In calculus, function notation is a way to symbolize how one quantity depends on another. When you see a function such as \( f(w) \), it shows that the output or result "\( f(w)\)" is controlled by the input "\(w\)." Here, \( w \) is the weight of a chemical in pounds, while \( f(w) \) is the cost in dollars of that weight of the chemical.

To make things clearer, let's look at \( f(12) = 5 \). The number 12 signifies a specific weight — 12 pounds. The number 5 represents the cost at that weight — 5 dollars. Essentially, buying 12 pounds of the chemical costs 5 dollars.

Function notation is important as it concisely communicates a relationship between variables. It gives a clear way to describe how one quantity varies when another does.

Understanding derivatives is key in calculus. A derivative shows how one quantity changes as another changes. In our scenario, the derivative \( f'(w) \) represents the change in cost for each additional pound of chemical.

When considering the sign of a derivative like \( f'(w) \), we think about what it implies practically.

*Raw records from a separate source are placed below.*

Calculated properties

- InAl3O6 (C2/m): DFT (PBEsol) (remark: doubtful) reciprocal of the direction-averaged inverse hole effective mass 1.347 m₀
- Sn4SSe2Te (Pm): rev-vdW-DF2 reciprocal of the direction-averaged inverse hole effective mass 0.267 m₀
- cubic lead(II) zirconate (No. 221): r²SCAN+rVV10 (remark: doubtful) reciprocal of the direction-averaged inverse hole effective mass 1.557 m₀
- HfZr2TiO8 (No. 21), (001) in-plane biaxial strain of -3%, no out-of-plane cell relaxation: DFT-LDA (remark: doubtful) reciprocal of the direction-averaged inverse hole effective mass 2.282 m₀
- CdZnSi2S6 (R3): DFT (PBEsol) reciprocal of the direction-averaged inverse hole effective mass 0.638 m₀
- PbFCl-type BaFI, uniaxial [110] strain of -2.25%, laterally clamped: DFT (PBE) (remark: doubtful) reciprocal of the direction-averaged inverse hole effective mass 0.968 m₀
- Ga2Al3Sb5 (Cm), -3% biaxial strain in the (001) plane: GLLB-SC reciprocal of the direction-averaged inverse hole effective mass 0.152 m₀
- Mg6ZnS7 (No. 166), -1% uniaxial strain parallel to [0001]: DFT (PBEsol) reciprocal of the direction-averaged inverse hole effective mass 0.919 m₀, strain energy Es 0.771 meV atom⁻¹, σ_uniaxial (tensile > 0) -1.340 GPa
- BaSr2Ti3O9 (No. 164): DFT (PBE) reciprocal of the direction-averaged inverse hole effective mass 1.177 m₀
- WMo3Se8 (Pmm2), +2.4% shear strain between [100] and [010]: PBE+D3(BJ) reciprocal of the direction-averaged inverse hole effective mass 0.904 m₀, strain energy Es 0.803 meV atom⁻¹, shear component of the stress tensor 0.533 GPa
- MgSn2O3 (P3m1): DFT (PBE) (remark: doubtful: the gap is so narrow that the bands may be inverted) reciprocal of the direction-averaged inverse hole effective mass 1.813 m₀
- MoWS4, nanosheet, +4.5% in-plane uniaxial strain perpendicular to the shortest lattice vector: GFN1-xTB (tight binding) reciprocal of the direction-averaged inverse hole effective mass 1.012 m₀, strain energy Es 16.18 meV atom⁻¹, in-plane uniaxial stress (+ tensile, − compressive) 3.636 N/m
- Lu4PO4Cl (No. 12): DFT (PBE) (remark: doubtful) reciprocal of the direction-averaged inverse hole effective mass 0.336 m₀
- AgCuCl2 (No. 156): r2SCAN meta-GGA reciprocal of the direction-averaged inverse hole effective mass 1.180 m₀
- GeSi2 (No. 164), uniaxial [1-100] strain of +2.4%, laterally clamped: DFT (PBE) reciprocal of the direction-averaged inverse hole effective mass 0.162 m₀
- Na3LiS4 (P-3m1), +1.2% biaxial strain in the (0001) plane: DFT-LDA (remark: doubtful) reciprocal of the direction-averaged inverse hole effective mass 1.206 m₀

Q: What does r2SCAN meta-GGA give for Ba3ScAlO6 in Cmcm, No. 63?
A: The conduction-band effective mass is 1.02 m0.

• If \( f'(w) \) is positive, the cost rises as you purchase more weight, an expected behavior for buying in larger quantities.
• If it's negative, it would mean costs decrease with more weight, which is not typical for buying chemicals or products.

In the problem, we expect \( f'(w) \) to be positive, reflecting that buying more weight leads to a higher total cost.

Understanding units in calculus problems is crucial for interpreting results correctly.

• In \( f(12) = 5 \), the number 12 is in pounds, and 5 is in dollars, showing weight and cost respectively.
• With \( f'(12) = 0.4 \), the derivative 0.4 has units of dollars per pound. Why? Because it measures how much the cost increases with each additional pound.

Let's break down \( f'(12) = 0.4 \): It tells us that at 12 pounds, each extra pound of chemical adds $0.40 to the total cost. Recognizing units helps in making sense of the rates and outcomes described by derivatives.